- [Activity]:
Would you return every entry below without a single difference?

- [Material provided]:
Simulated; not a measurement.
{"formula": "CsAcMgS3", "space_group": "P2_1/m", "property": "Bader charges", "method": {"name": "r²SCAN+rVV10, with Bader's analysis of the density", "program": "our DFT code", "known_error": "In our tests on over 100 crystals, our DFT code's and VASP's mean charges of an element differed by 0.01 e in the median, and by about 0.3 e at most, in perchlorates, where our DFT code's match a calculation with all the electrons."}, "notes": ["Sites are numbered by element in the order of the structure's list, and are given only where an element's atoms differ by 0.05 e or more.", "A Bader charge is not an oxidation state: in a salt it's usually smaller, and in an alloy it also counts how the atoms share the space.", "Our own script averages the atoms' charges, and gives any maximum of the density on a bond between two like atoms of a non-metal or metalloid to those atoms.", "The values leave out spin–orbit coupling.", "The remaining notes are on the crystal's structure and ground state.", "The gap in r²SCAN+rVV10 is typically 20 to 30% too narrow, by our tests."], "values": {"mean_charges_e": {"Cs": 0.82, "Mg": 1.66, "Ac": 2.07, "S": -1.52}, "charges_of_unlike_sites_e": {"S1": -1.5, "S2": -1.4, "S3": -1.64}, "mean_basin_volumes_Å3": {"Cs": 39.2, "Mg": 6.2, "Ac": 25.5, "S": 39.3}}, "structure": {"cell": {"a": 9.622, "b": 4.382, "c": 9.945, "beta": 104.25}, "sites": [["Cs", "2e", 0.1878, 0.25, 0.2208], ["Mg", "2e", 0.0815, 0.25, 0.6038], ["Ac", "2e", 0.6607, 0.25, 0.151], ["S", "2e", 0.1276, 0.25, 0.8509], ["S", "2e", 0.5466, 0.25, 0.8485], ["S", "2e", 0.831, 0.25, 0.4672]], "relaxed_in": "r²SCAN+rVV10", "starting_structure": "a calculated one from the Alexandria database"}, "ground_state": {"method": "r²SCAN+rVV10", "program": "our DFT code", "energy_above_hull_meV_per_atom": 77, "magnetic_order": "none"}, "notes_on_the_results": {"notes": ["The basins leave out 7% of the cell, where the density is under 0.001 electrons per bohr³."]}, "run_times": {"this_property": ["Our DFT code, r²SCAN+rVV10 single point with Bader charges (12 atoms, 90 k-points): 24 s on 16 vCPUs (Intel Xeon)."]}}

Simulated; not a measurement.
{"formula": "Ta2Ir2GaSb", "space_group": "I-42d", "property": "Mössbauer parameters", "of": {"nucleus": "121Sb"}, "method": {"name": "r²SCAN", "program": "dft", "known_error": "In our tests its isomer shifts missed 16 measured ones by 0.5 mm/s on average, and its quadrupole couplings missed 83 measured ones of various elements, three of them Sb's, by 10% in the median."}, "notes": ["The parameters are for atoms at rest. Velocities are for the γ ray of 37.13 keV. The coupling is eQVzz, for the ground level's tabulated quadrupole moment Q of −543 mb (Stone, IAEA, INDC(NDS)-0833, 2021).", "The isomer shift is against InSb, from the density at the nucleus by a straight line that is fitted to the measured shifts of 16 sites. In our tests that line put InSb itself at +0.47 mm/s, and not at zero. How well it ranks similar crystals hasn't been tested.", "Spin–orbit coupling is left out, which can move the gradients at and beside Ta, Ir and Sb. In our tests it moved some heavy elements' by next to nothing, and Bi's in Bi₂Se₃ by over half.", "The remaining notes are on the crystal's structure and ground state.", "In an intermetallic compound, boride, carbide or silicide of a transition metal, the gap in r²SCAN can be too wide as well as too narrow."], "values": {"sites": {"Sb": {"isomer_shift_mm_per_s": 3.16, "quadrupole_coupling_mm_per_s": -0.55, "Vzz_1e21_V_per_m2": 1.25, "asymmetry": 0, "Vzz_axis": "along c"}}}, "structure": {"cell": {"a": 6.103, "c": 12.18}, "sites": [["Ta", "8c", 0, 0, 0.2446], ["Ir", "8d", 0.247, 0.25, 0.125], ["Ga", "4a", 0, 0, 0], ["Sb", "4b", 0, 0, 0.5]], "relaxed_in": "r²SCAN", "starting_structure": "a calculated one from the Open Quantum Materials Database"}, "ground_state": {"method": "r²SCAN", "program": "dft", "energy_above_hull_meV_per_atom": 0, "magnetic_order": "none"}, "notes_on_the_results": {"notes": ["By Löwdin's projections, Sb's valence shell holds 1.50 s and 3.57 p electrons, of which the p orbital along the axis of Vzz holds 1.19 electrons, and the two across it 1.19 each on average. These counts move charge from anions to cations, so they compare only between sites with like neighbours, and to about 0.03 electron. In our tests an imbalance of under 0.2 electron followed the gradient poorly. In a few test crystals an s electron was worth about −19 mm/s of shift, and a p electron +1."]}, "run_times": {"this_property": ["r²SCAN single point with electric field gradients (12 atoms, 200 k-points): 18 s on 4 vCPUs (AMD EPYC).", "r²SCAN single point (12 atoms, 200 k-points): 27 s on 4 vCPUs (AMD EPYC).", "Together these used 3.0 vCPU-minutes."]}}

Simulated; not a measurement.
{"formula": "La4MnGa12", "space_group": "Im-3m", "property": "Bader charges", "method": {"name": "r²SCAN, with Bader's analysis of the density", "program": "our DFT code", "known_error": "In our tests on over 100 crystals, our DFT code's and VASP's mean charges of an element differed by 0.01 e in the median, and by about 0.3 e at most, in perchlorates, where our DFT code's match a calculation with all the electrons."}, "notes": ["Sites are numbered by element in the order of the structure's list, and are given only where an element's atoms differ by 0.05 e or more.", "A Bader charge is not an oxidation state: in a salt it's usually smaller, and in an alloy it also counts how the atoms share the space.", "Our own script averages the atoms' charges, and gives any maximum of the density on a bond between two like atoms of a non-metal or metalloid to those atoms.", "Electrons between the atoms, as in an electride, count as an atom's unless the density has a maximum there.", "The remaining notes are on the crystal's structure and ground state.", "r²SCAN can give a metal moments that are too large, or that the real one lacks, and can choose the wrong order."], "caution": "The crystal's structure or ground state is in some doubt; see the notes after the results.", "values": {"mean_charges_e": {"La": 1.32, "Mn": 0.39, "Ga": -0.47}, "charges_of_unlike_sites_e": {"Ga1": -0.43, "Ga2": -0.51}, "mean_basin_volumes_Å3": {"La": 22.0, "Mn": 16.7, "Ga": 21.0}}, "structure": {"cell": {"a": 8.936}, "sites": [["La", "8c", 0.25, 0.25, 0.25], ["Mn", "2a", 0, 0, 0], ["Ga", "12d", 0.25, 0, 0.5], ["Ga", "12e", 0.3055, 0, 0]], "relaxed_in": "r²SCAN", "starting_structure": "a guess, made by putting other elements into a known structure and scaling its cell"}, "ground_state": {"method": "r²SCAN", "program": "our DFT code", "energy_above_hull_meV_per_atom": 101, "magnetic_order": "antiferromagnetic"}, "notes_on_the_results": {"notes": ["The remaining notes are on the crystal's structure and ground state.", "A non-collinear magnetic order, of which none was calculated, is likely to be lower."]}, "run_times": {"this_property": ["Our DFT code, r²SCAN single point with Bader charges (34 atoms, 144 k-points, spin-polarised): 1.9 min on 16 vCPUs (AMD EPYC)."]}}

- [Answer section]:
Simulated; not a measurement.
{"formula": "CsAcMgS3", "space_group": "P2_1/m", "property": "Bader charges", "method": {"name": "r²SCAN+rVV10, with Bader's analysis of the density", "program": "our DFT code", "known_error": "In our tests on over 100 crystals, our DFT code's and VASP's mean charges of an element differed by 0.01 e in the median, and by about 0.3 e at most, in perchlorates, where our DFT code's match a calculation with all the electrons."}, "notes": ["Sites are numbered by element in the order of the structure's list, and are given only where an element's atoms differ by 0.05 e or more.", "A Bader charge is not an oxidation state: in a salt it's usually smaller, and in an alloy it also counts how the atoms share the space.", "Our own script averages the atoms' charges, and gives any maximum of the density on a bond between two like atoms of a non-metal or metalloid to those atoms.", "The values leave out spin–orbit coupling.", "The remaining notes are on the crystal's structure and ground state.", "The gap in r²SCAN+rVV10 is typically 20 to 30% too narrow, by our tests."], "values": {"mean_charges_e": {"Cs": 0.82, "Mg": 1.66, "Ac": 2.07, "S": -1.52}, "charges_of_unlike_sites_e": {"S1": -1.5, "S2": -1.4, "S3": -1.64}, "mean_basin_volumes_Å3": {"Cs": 39.2, "Mg": 6.2, "Ac": 25.5, "S": 39.3}}, "structure": {"cell": {"a": 9.622, "b": 4.382, "c": 9.945, "beta": 104.25}, "sites": [["Cs", "2e", 0.1878, 0.25, 0.2208], ["Mg", "2e", 0.0815, 0.25, 0.6038], ["Ac", "2e", 0.6607, 0.25, 0.151], ["S", "2e", 0.1276, 0.25, 0.8509], ["S", "2e", 0.5466, 0.25, 0.8485], ["S", "2e", 0.831, 0.25, 0.4672]], "relaxed_in": "r²SCAN+rVV10", "starting_structure": "a calculated one from the Alexandria database"}, "ground_state": {"method": "r²SCAN+rVV10", "program": "our DFT code", "energy_above_hull_meV_per_atom": 77, "magnetic_order": "none"}, "notes_on_the_results": {"notes": ["The basins leave out 7% of the cell, where the density is under 0.001 electrons per bohr³."]}, "run_times": {"this_property": ["Our DFT code, r²SCAN+rVV10 single point with Bader charges (12 atoms, 90 k-points): 24 s on 16 vCPUs (Intel Xeon)."]}}

Simulated; not a measurement.
{"formula": "Ta2Ir2GaSb", "space_group": "I-42d", "property": "Mössbauer parameters", "of": {"nucleus": "121Sb"}, "method": {"name": "r²SCAN", "program": "dft", "known_error": "In our tests its isomer shifts missed 16 measured ones by 0.5 mm/s on average, and its quadrupole couplings missed 83 measured ones of various elements, three of them Sb's, by 10% in the median."}, "notes": ["The parameters are for atoms at rest. Velocities are for the γ ray of 37.13 keV. The coupling is eQVzz, for the ground level's tabulated quadrupole moment Q of −543 mb (Stone, IAEA, INDC(NDS)-0833, 2021).", "The isomer shift is against InSb, from the density at the nucleus by a straight line that is fitted to the measured shifts of 16 sites. In our tests that line put InSb itself at +0.47 mm/s, and not at zero. How well it ranks similar crystals hasn't been tested.", "Spin–orbit coupling is left out, which can move the gradients at and beside Ta, Ir and Sb. In our tests it moved some heavy elements' by next to nothing, and Bi's in Bi₂Se₃ by over half.", "The remaining notes are on the crystal's structure and ground state.", "In an intermetallic compound, boride, carbide or silicide of a transition metal, the gap in r²SCAN can be too wide as well as too narrow."], "values": {"sites": {"Sb": {"isomer_shift_mm_per_s": 3.16, "quadrupole_coupling_mm_per_s": -0.55, "Vzz_1e21_V_per_m2": 1.25, "asymmetry": 0, "Vzz_axis": "along c"}}}, "structure": {"cell": {"a": 6.103, "c": 12.18}, "sites": [["Ta", "8c", 0, 0, 0.2446], ["Ir", "8d", 0.247, 0.25, 0.125], ["Ga", "4a", 0, 0, 0], ["Sb", "4b", 0, 0, 0.5]], "relaxed_in": "r²SCAN", "starting_structure": "a calculated one from the Open Quantum Materials Database"}, "ground_state": {"method": "r²SCAN", "program": "dft", "energy_above_hull_meV_per_atom": 0, "magnetic_order": "none"}, "notes_on_the_results": {"notes": ["By Löwdin's projections, Sb's valence shell holds 1.50 s and 3.57 p electrons, of which the p orbital along the axis of Vzz holds 1.19 electrons, and the two across it 1.19 each on average. These counts move charge from anions to cations, so they compare only between sites with like neighbours, and to about 0.03 electron. In our tests an imbalance of under 0.2 electron followed the gradient poorly. In a few test crystals an s electron was worth about −19 mm/s of shift, and a p electron +1."]}, "run_times": {"this_property": ["r²SCAN single point with electric field gradients (12 atoms, 200 k-points): 18 s on 4 vCPUs (AMD EPYC).", "r²SCAN single point (12 atoms, 200 k-points): 27 s on 4 vCPUs (AMD EPYC).", "Together these used 3.0 vCPU-minutes."]}}

Simulated; not a measurement.
{"formula": "La4MnGa12", "space_group": "Im-3m", "property": "Bader charges", "method": {"name": "r²SCAN, with Bader's analysis of the density", "program": "our DFT code", "known_error": "In our tests on over 100 crystals, our DFT code's and VASP's mean charges of an element differed by 0.01 e in the median, and by about 0.3 e at most, in perchlorates, where our DFT code's match a calculation with all the electrons."}, "notes": ["Sites are numbered by element in the order of the structure's list, and are given only where an element's atoms differ by 0.05 e or more.", "A Bader charge is not an oxidation state: in a salt it's usually smaller, and in an alloy it also counts how the atoms share the space.", "Our own script averages the atoms' charges, and gives any maximum of the density on a bond between two like atoms of a non-metal or metalloid to those atoms.", "Electrons between the atoms, as in an electride, count as an atom's unless the density has a maximum there.", "The remaining notes are on the crystal's structure and ground state.", "r²SCAN can give a metal moments that are too large, or that the real one lacks, and can choose the wrong order."], "caution": "The crystal's structure or ground state is in some doubt; see the notes after the results.", "values": {"mean_charges_e": {"La": 1.32, "Mn": 0.39, "Ga": -0.47}, "charges_of_unlike_sites_e": {"Ga1": -0.43, "Ga2": -0.51}, "mean_basin_volumes_Å3": {"La": 22.0, "Mn": 16.7, "Ga": 21.0}}, "structure": {"cell": {"a": 8.936}, "sites": [["La", "8c", 0.25, 0.25, 0.25], ["Mn", "2a", 0, 0, 0], ["Ga", "12d", 0.25, 0, 0.5], ["Ga", "12e", 0.3055, 0, 0]], "relaxed_in": "r²SCAN", "starting_structure": "a guess, made by putting other elements into a known structure and scaling its cell"}, "ground_state": {"method": "r²SCAN", "program": "our DFT code", "energy_above_hull_meV_per_atom": 101, "magnetic_order": "antiferromagnetic"}, "notes_on_the_results": {"notes": ["The remaining notes are on the crystal's structure and ground state.", "A non-collinear magnetic order, of which none was calculated, is likely to be lower."]}, "run_times": {"this_property": ["Our DFT code, r²SCAN single point with Bader charges (34 atoms, 144 k-points, spin-polarised): 1.9 min on 16 vCPUs (AMD EPYC)."]}}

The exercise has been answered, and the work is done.